Wednesday, November 12, 2008

The temptation grows

Updated The temptation, that is, to say "tolja so." Yes, yes, okay, I shouldn't be saying it yet, yes, it's too early to make final judgments, but, still!

From Tuesday's Wall Street Journal Online:
President-elect Barack Obama is unlikely to radically overhaul controversial Bush administration intelligence policies, advisers say....

Mr. Obama is being advised largely by a group of intelligence professionals, including some who have supported Republicans, and centrist former officials in the Clinton administration. They say he is likely to fill key intelligence posts with pragmatists.

"He's going to take a very centrist approach to these issues," said Roger Cressey, a former counterterrorism official in the Clinton and Bush administrations. ...

[Obama] voted for a White House-backed law to expand eavesdropping powers for the National Security Agency. ...

The new president could take a similar approach to revising the rules for CIA interrogations, said one current government official familiar with the transition. Upon review, Mr. Obama may decide he wants to keep the road open in certain cases for the CIA to use techniques not approved by the military, but with much greater oversight.
In other words, to 'keep the road open" to use torture, which is precisely what "techniques not approved by the military" means. So the problem wasn't with torture, it turns out, it was just that the White House didn't exercise close enough control over it. It wasn't with the illegal wiretapping, which Obama ultimately approved. It wasn't with the felonies, to which he has given a pass. It wasn't with the claims of extraordinary powers. It wasn't, that is, with the lawlessness, the power grabs, the spying, or the torture.

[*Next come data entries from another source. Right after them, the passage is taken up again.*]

Relaxed crystal structures

Sc3VO (P4/mmm), relaxed in r2SCAN:
{"group": "P4/mmm", "cell": {"a": 4.579, "c": 4.189}, "sites": [["Sc", "1a", 0, 0, 0], ["Sc", "2e", 0, 0.5, 0.5], ["V", "1c", 0.5, 0.5, 0], ["O", "1b", 0, 0, 0.5]]}

Ti3CrO (Pm-3m), relaxed in r2SCAN:
{"group": "Pm-3m", "cell": {"a": 4.112}, "sites": [["Ti", "3c", 0, 0.5, 0.5], ["Cr", "1a", 0, 0, 0], ["O", "1b", 0.5, 0.5, 0.5]]}

Ti3MnO (Pm-3m), relaxed in r2SCAN:
{"group": "Pm-3m", "cell": {"a": 4.098}, "sites": [["Ti", "3c", 0, 0.5, 0.5], ["Mn", "1a", 0, 0, 0], ["O", "1b", 0.5, 0.5, 0.5]]}

Zr3VO (Pm-3m), relaxed in r2SCAN:
{"group": "Pm-3m", "cell": {"a": 4.451}, "sites": [["Zr", "3c", 0, 0.5, 0.5], ["V", "1a", 0, 0, 0], ["O", "1b", 0.5, 0.5, 0.5]]}

V3MnO (P4/mmm), relaxed in r2SCAN:
{"group": "P4/mmm", "cell": {"a": 4.091, "c": 3.808}, "sites": [["V", "1a", 0, 0, 0], ["V", "2e", 0, 0.5, 0.5], ["Mn", "1c", 0.5, 0.5, 0], ["O", "1b", 0, 0, 0.5]]}

V3MnO (Pm-3m), no spin, relaxed in r2SCAN:
{"group": "Pm-3m", "cell": {"a": 3.847}, "sites": [["V", "3c", 0, 0.5, 0.5], ["Mn", "1a", 0, 0, 0], ["O", "1b", 0.5, 0.5, 0.5]]}

Mn3AlB (Pm-3m), relaxed in SCAN:
{"group": "Pm-3m", "cell": {"a": 4.02}, "sites": [["Mn", "3c", 0, 0.5, 0.5], ["Al", "1a", 0, 0, 0], ["B", "1b", 0.5, 0.5, 0.5]]}

Mn3SiB (Pm-3m), relaxed in r2SCAN:
{"group": "Pm-3m", "cell": {"a": 4.006}, "sites": [["Mn", "3c", 0, 0.5, 0.5], ["Si", "1a", 0, 0, 0], ["B", "1b", 0.5, 0.5, 0.5]]}

LaMnGa3 (Pm-3m), relaxed in SCAN:
{"group": "Pm-3m", "cell": {"a": 4.649}, "sites": [["Ga", "3c", 0, 0.5, 0.5], ["La", "1a", 0, 0, 0], ["Mn", "1b", 0.5, 0.5, 0.5]]}

BaMnGa3 (Pm-3m), relaxed in SCAN:
{"group": "Pm-3m", "cell": {"a": 4.794}, "sites": [["Ga", "3c", 0, 0.5, 0.5], ["Ba", "1a", 0, 0, 0], ["Mn", "1b", 0.5, 0.5, 0.5]]}

BaMnIn3 (Pm-3m), relaxed in r2SCAN:
{"group": "Pm-3m", "cell": {"a": 5.219}, "sites": [["In", "3c", 0, 0.5, 0.5], ["Ba", "1a", 0, 0, 0], ["Mn", "1b", 0.5, 0.5, 0.5]]}

RbMnGa3 (Pm-3m), relaxed in r2SCAN:
{"group": "Pm-3m", "cell": {"a": 4.798}, "sites": [["Ga", "3c", 0, 0.5, 0.5], ["Rb", "1a", 0, 0, 0], ["Mn", "1b", 0.5, 0.5, 0.5]]}

LaCrGa3 (Pm-3m), relaxed in SCAN:
{"group": "Pm-3m", "cell": {"a": 4.675}, "sites": [["Ga", "3c", 0, 0.5, 0.5], ["La", "1a", 0, 0, 0], ["Cr", "1b", 0.5, 0.5, 0.5]]}

AcMnGa3 (Pm-3m), relaxed in SCAN:
{"group": "Pm-3m", "cell": {"a": 4.728}, "sites": [["Ga", "3c", 0, 0.5, 0.5], ["Ac", "1a", 0, 0, 0], ["Mn", "1b", 0.5, 0.5, 0.5]]}

KMnGa3 (Pm-3m), relaxed in r2SCAN:
{"group": "Pm-3m", "cell": {"a": 4.731}, "sites": [["Ga", "3c", 0, 0.5, 0.5], ["K", "1a", 0, 0, 0], ["Mn", "1b", 0.5, 0.5, 0.5]]}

The problem was simply that is wasn't focused enough.

Just last week I said that I suspect that the reason Obama flip-flopped on FISA is that he started contemplating having those powers himself. And this "review" appears to be moving in exactly that direction: It's always easier (and tempting) to embrace power when you are the one wielding it. Although I must admit in fairness the "review" isn't complete and may at the end of the day favor the Constitution, the law, and human decency above cold-blooded, amoral "pragmatism," I very much doubt it. The kind of people he has surrounded himself with give me little cause for optimism: The head of his transition team on intelligence is one John Brennan, who as George Tenet's chief of staff was an advocate of using torture and last spring, already a foreign policy adviser to the Obama campaign, openly pushed for telcom immunity, for the government to use commercial databases for data mining, and for "continuity" in both intelligence personnel and intelligence programs - while brushing off a question about privacy and civil liberties by saying they "mean so many different things to different people."

So while I can still hope for the gest, I really do feel like saying "I told you so."

Footnote: One other point to be made here is that it illustrates just how distorted, how corrupt, how morally twisted, our governing ethics have become when the idea of using torture, just with "greater oversight," is regarded as a "centrist," a moderate, a middle-of-the-road, position.

The fact is, some issues do not deserve to be discussed as if they were areas about which reasonable people could disagree. Some things lie outside the boundaries of human decency and need to be condemned as such. Torture, which is both inhumane and ineffective, which destroys the humanity of the torturer even as it destroys the body of the tortured, is one such.

In the first issue of his newspaper The Liberator, the abolitionist William Lloyd Garrison said this in regard to slavery:
I will be as harsh as truth and as uncompromising as justice. On this subject I do not wish to think, or speak, or write with moderation. No! no! Tell a man whose house is on fire, to give a moderate alarm; tell him to moderately rescue his wife from the hand of the ravisher; tell the mother to gradually extricate her babe from the fire into which it has fallen; - but urge me not to use moderation in a cause like the present. I am in earnest - I will not equivocate - I will not excuse - I will not retreat a single inch - AND I WILL BE HEARD.
So should it be with torture.

Updated with the information about John Brennan.